So your friend has just had a baby. This is your chance to shine as a friend -- to show your love in countless ways. Here are some ideas to get you thinking.
- Do some batch cooking for your friend's freezer.
Label each entrée and include a copy of the recipe in case she wants to replicate some of your culinary creations down the road. Better yet, get a group of your mutual friends together and do this as a group. The more friends, the more fun -- and the more entrées.
- Gather up a bunch of menus from healthy take-out restaurants in the area (ideally ones that deliver, too).
Treat your friend to a gift certificate from your favorite one.
- Offer to serve the family "breakfast in bed" one weekend morning.
Show up at the agreed-upon hour with a picnic basket full of freshly baked muffins, homemade fruit salad, coffee in a thermos (decaf or regular, depending on their preference), and other delicious breakfast fare. If the family is sleeping in because baby has given them a welcome sleep reprieve, let yourself in and leave the picnic basket in the hall outside the bedroom. They'll find it when they're ready to start their day.
- Give a first-time mom an index card box full of great advice.
Ask a bunch of her friends to contribute their best tips in a variety of different categories that will apply to her life as a new mom (e.g., sleep, feeding, and baby-soothing). Include lots of extra index cards and dividers so that she can continue to add her own tips over time.
- Get the lowdown on the best Internet destinations for each stage of motherhood.
Then add them to the bookmarks section of your friend's browser.
- Find out where and when the moms in her neighborhood get together.
Is there a Friday morning playgroup at someone's house or does everyone converge on the local coffee shop?
- Remind your friend perfection is not a prerequisite for motherhood.
That kind of thinking went out with gelatin salads. Reinforce the message by passing along a humorous book about motherhood. (You can't have enough of those kinds of books.)
- Plan a "mom shower" for about a month after the baby's birth.
Where is it written that the baby should get all the gifts? Some possible "mom shower" themes? Home spa, healthy treats, fun reads, and pure indulgence.
- Offer to play social secretary
Set up a steady -- but not overwhelming -- stream of visitors for the first few weeks after baby's arrival.
- Toss in a load of laundry each time you walk through the front door
And fold the load of clothes that comes out of the dryer at the same time.
- Call your friend whenever you're heading over for a visit to see if there's anything she needs while you're out.
- Bring your friend a basket that's overflowing with yummy and healthy munchies
Fresh fruit, dried fruit, bottled water, herbal tea, low-fat cheese, whole-grain crackers, and other delectable choices.
- Offer to take care of her older children.
That way, she can take care of the baby -- and possibly catch up on her sleep -- while the big kids can enjoy an outing with you.
- Be her Girl Friday.
Return those overdue library books.
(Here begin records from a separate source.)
| Formula | Space group | Theory | Remark | Formation energy referenced to the Pm phases of CdHgZn₂Te₄ and CdHgZn₂Se₄ [meV atom⁻¹] |
|---|---|---|---|---|
| CdHgZn2Te2Se2 | Pm | PBEsol+D3(BJ) | doubtful: it includes the strain energy of another functional's geometry | 11.50 |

Computed values

| crystal | space group | method | ΔE_f [eV per atom] |
|---|---|---|---|
| W3Pt | Pm-3n | r2SCAN | 0.04 |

Within r²SCAN, the (10-10) facet of HgAs2O6 [P-31m] is found to have a surface energy of 0.8 J/m2.

The (11-20) facet of Ba2LuBiO6 [R-3] was studied in r²SCAN, where its surface energy equals 1.2 J/m2.

Within r²SCAN, the (1 0 1) facet of chalcopyrite BeGeP2 is found to have a surface energy of 1.2 J/m2.

The (101) surface of CuGaGeS4 [I-4] was studied in r²SCAN, where its surface energy equals 0.6 J/m2.

Within r²SCAN, the (0 1 1) facet of Li3Cu13 [Amm2] is found to have a surface energy of 1.3 J/m2.

The (1 0 0) facet of cubic spinel MgV2O4 was studied in r²SCAN, where its surface energy equals 1.5 J/m2.

Within r²SCAN, the (3 1 0) facet of skutterudite nickel triphosphide (no spin) is found to have a surface energy of 1.0 J/m2.

Within r2SCAN+U, the (001) surface of Rb3Mn2F7 [I4/mmm] is found to have a surface energy of 0.2 J/m2.

The (1 0 2) facet of PrTiN2 [Pmmn] was studied in r²SCAN, where its surface energy equals 1.5 J/m2.

The (001) surface of Bi7Ta3O18 [P1] was studied in r²SCAN, where its surface energy equals 0.6 J/m2.

Within r²SCAN, the (10-12) facet of MnFeGa [P63/mmc] is found to have a surface energy of 1.6 J/m2.

Within r²SCAN, the (10-10) facet of Zr4AlC3 [P63/mmc] is found to have a surface energy of 1.9 J/m2.

The (1 0 1) facet of In2BiP [I-42d] was studied in r2SCAN+rVV10, where its surface energy equals 0.7 J/m2.

Within r²SCAN, the (1 1 2) facet of Li2TiTeO6 [Pnn2] is found to have a surface energy of 1.1 J/m2.

The (11-20) surface of ScGaO3 [P63cm] was studied in r²SCAN, where its surface energy equals 1.1 J/m2.

The (1 1 4) facet of Mn5B3 [I4/mcm] was studied in r²SCAN, where its surface energy equals 2.5 J/m2.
Calculated properties

- VOBr (vanadium(III) oxybromide), O-site Cl in a sheet, 25% Cl doping: hybrid DFT (HSE06) total spin moment per cell 9 μB, maximum local spin moment 1.978 μB
- Cd2PI [R3m], Si substituting for P, 1 in 7: DFT-LDA (remark: doubtful) total spin moment per cell 0.000 μB, maximum local spin moment 0.000 μB
- indium aluminum oxide (InAl3O6) [R3], neutral Al monovacancy (site 3 of 3), 40-atom simulation cell: DFT (PBEsol) total spin moment per cell 2.999 μB, maximum local spin moment 0.301 μB
- CrGeTe3, Cr-site Al in a sheet, 1 out of 6: DFT (PBEsol) (remark: doubtful) total spin moment per cell 15 μB
- scandium indium gallium nitride (Sc4InGaN6) [C2/m], neutral Sc monovacancy (site 2 of 2), 24-atom simulation cell: revPBE (remark: doubtful: the moment doesn't fit the electron count, so bands are partly filled on this k-mesh) total spin moment per cell 1.75 μB, maximum local spin moment 0.404 μB
- HfGeO4 (hafnium germanate) [Cmmm], neutral Ge monovacancy, 24-atom simulation cell: MS2 total spin moment per cell 4 μB, maximum local spin moment 0.875 μB
- B5NP4 [Cm], neutral P monovacancy (site 1 of 4), 30-atom simulation cell: DFT (PBEsol) (remark: doubtful) total spin moment per cell 0.025 μB, maximum local spin moment 0.007 μB
- magnesium zinc oxide (Mg3ZnO4) [Pm-3m], Zn-site Al, 1 out of 4: PBE+D3(BJ) (remark: doubtful) total spin moment per cell 0.281 μB, maximum local spin moment 0.029 μB
- copper aluminum titanium oxide (CuAlTi2O6) [R3], neutral Al monovacancy, 40-atom simulation cell: DFT (PBEsol) total spin moment per cell 3 μB, maximum local spin moment 0.511 μB
- RbBr (rubidium bromide) [Immm], Rb-site Ca, +3% biaxial strain in the (110) plane, 1/16 doping: DFT (PBE) (remark: doubtful) total spin moment per cell 0.114 μB, maximum local spin moment 0.003 μB
- Ge5N8Si [R-3m], neutral Ge monovacancy (6-fold site), 28-atom simulation cell: DFT (PBEsol) (remark: doubtful: the moment doesn't fit the electron count, so bands are partly filled on this k-mesh) total spin moment per cell 0.977 μB, maximum local spin moment 0.123 μB
- indium gallium sulfide (InGaS2) [P-6m2], neutral Ga monovacancy, 32-atom simulation cell: PBE+D3(BJ) (remark: doubtful: the moment doesn't fit the electron count, so bands are partly filled on this k-mesh) total spin moment per cell 0.786 μB, maximum local spin moment 0.058 μB
- spherocobaltite (cobalt carbonate), neutral C interstitial, 40-atom simulation cell: vdW-DF-C09 (remark: doubtful: the moment doesn't fit the electron count, so bands are partly filled on this k-mesh) total spin moment per cell 1.87 μB, maximum local spin moment 2.543 μB
- InGa2AlAs4 [P-4m2], Ti substituting for In, 1 in 4: DFT (r2SCAN) total spin moment per cell 1 μB, maximum local spin moment 0.784 μB
- ZnGeN2 [P3m1], neutral Zn vacancy, 36-atom cell: DFT (PBEsol) (remark: doubtful) total spin moment per cell 0.145 μB, maximum local spin moment 0.031 μB
- AlN2OTa [Cc], neutral Al monovacancy, 40-atom simulation cell: DFT (r2SCAN) total spin moment per cell 3 μB, maximum local spin moment 0.607 μB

Take the dog for a walk. Pick up a quart of milk at the corner store.
- Think of other things you can do to make her life easier.
Does she need help addressing her baby gift thank-you cards? What could else could you do to make a huge difference in her postbaby universe?
- Rent some movies so your friend can enjoy some in-house entertainment with baby.
If you want to stick to babies as the theme, the cult classic Raising Arizona is a must.
- Think wash-and-wear.
You'll be doing your friend a tremendous favour if you steer clear of cutesy and ironable and gravitate toward practical and washable when you're picking out baby gifts for the new arrival.
- Don't forget about mothering the mother
A tried-and-true tradition in many cultures. If mother-adrenaline has your friend spinning like a top, try to convince her to take a warm bath and catch up on her sleep. She needs to conserve her energy. Motherhood is a marathon, not a sprint event.
- Remind her that motherhood is a team sport.
At her baby shower, get everyone to fill out coupons offering a specific type of help to the mother and baby. That way, the mom won't be quite so reluctant to call in favours. She'll simply be "cashing in coupons."
- Help her to feel that she is part of a chain of women that spans from generation to generation.
This is her time to receive. She will have plenty of time to give. For now she should just relax and accept the love and gifts from other women. That will be your greatest gift to your friend.